Wednesday, June 27th, 2007

🦋 Singing along

There's something in music I like, a quality I can't identify, that gives me this rush of pleasure that is strongly associated with wanting to sing along. I've talked about this before in relation to Perspex Island, and this afternoon when I was mowing the lawn and listening to Nextdoorland it hit me -- Robyn sings "Can you make it rain,/ Can you make it rain tonight" and I can't help it, singing along is just an instinctual reaction to the pleasure I feel. And then, just now I was sitting and listening to the Band playing "Up on Cripple Creek" and the same thing happened to me when Levon sang "If there's anything she can do --"... (A few nights ago Ellen and I were watching The Last Waltz and together we sang along with the whole song when they were playing "The Night They Drove Old Dixie Down", and that was a beautiful thing.) I want to know what this quality is.

posted evening of June 27th, 2007: Respond
➳ More posts about The Last Waltz

Saturday, June 23rd, 2007

🦋 The Last Waltz

Last time I watched The Last Waltz -- which must have been 15 years ago -- I did not appreciate it. I think I was watching it for the Dylan appearance, which is only a few songs at the end, and wasn't really paying attention to the greatness of every song in the movie (well except "Dry Your Eyes", I wouldn't count that as a great song, though I do think it might have some possibilities if someone besides Neil Diamond were singing it). Ellen and I watched the movie last night; what a wonderful thing it is.

posted morning of June 23rd, 2007: Respond
➳ More posts about Music

Monday, March 26th, 2007

I just did something I have never done, which is to call my cable provider and order a channel. To wit, I ordered the Sundance Channel, because tomorrow night at 10 they are premiering John Edgington's documentary, "Robyn Hitchcock: Sex, Death, Food, and Insects". This looks like it will be really good -- you can see some trailers at the Sundance web site, although the rest of the internets seem not to have heard about it yet. This anecdote made my day.

...The reason the rest of the internets have not heard about it, is that the title is actually "Robyn Hitchcock: Sex, Food, Death, and Insects". Here is the press release.

posted morning of March 26th, 2007: Respond
➳ More posts about Sex, Food, Death, and Insects

Monday, February 26th, 2007

🦋 Dr. Borg

Watching Wild Strawberries tonight for the second-and-a-half time. At the opening scene I am hit by the realization that Dr. Borg is based (in part) on the same archetype which underlies Moominpappa's character. (I am rereading Comet in Moominland to Sylvia for bedtime stories this past week or so.) Also Sara reminds me of the Snork Maiden. Funny... I wonder how much Bergman and Jannsen are coming from the same place culturally.

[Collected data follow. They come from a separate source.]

Task: estimate the LDA result for C4H9NO4Se in Pc (at 4.5 GPa).
Answer: average electron effective mass 2.51 m0

Q: What does mBEEF give for LiCd₂GaS₄ in #82 (+1.5% biaxial strain parallel to (001))?
A: The average electron effective mass is 0.26 m0.

Q: What does TASK give for CdSe in #166?
A: The average electron effective mass is 0.17 m0.
When CdSe (phase not stated) is measured, the electron mass is 0.13 m_e (300 K, zincblende and wurtzite not distinguished).

Task: estimate the r2SCAN result for Y₃Ta₂N₅O₂ in #139 (at 5 GPa).
Answer: average electron effective mass 0.17 m0

Q: What does HSE06 give for Ir₂Sn₂SeS in #7?
A: The average electron effective mass is 2.37 m0.

Q: What does PBEsol+D3(BJ) give for C12H9NOS2 in P21/c (remark: doubtful)?
A: The average electron effective mass is 4.16 m0.

Q: What does rVV10 give for C₁₂H₁₂N₂Te₂ in #2 (at 6 GPa)?
A: The average electron effective mass is 0.64 m0.

Task: estimate the r²SCAN+D3(BJ) result for C₁₈H₈N₄O₂ in #12 (at 2 GPa) (remark: doubtful).
Answer: average electron effective mass 1.30 m0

- CrSi (P213): PBE net magnetic moment μ 0.24 μB/atom
- tetragonal Na5PF2 (#123), under an applied pressure of 6 GPa: r2SCAN+D3(BJ) unit-cell parameter a 4.326 angstrom, c 6.879 angstrom, calculated density 2.373 g/cm^3, mean nearest-neighbour distance 2.262 angstrom, shortest Na–neighbor distance in the first coordination shell 2.169 angstrom, longest Na bond length in the first coordination shell 2.194 angstrom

posted evening of February 26th, 2007: Respond
➳ More posts about Ingmar Bergman

Sunday, January 14th, 2007

More thoughts on Vagabond -- I kept coming back to wondering how closely the events of the movie matched the events of Mona's final days, and what Varda's research had looked like. I have an image of her conducting interviews with the people portrayed, and then building on those interviews to create dialogue. I felt so strongly the spectre of death hovering over Mona! Especially starting around the time she hitched a ride with Mme. Landier -- who seemed downright creepy on the second viewing. The final sequence, from when Mona flees the fire, to when she is assaulted by the wine-makers, to her wandering into the field and falling, had me crawling out of my skin. How true to life is that image of the wine-makers carousing and chasing random pedestrians around, dowsing them with dregs?

posted evening of January 14th, 2007: Respond
➳ More posts about Vagabond

Tonight I am watching Vagabond again -- having seen it yesterday is really helping with the comprehension. So I don't have to pay as much attention to the subtitles and I'm catching more of Varda's visual genius. Also, some plot elements that didn't quite click for me last night are coming together, though there are still a few scenes that don't make sense -- like I'm not sure who the woman is that is saying, 40 minutes in, (approximately) "She's got a good head on her shoulders -- if I'd have thrown you out at her age, my life would have been better", or whom she's talking to, or whom she's talking about.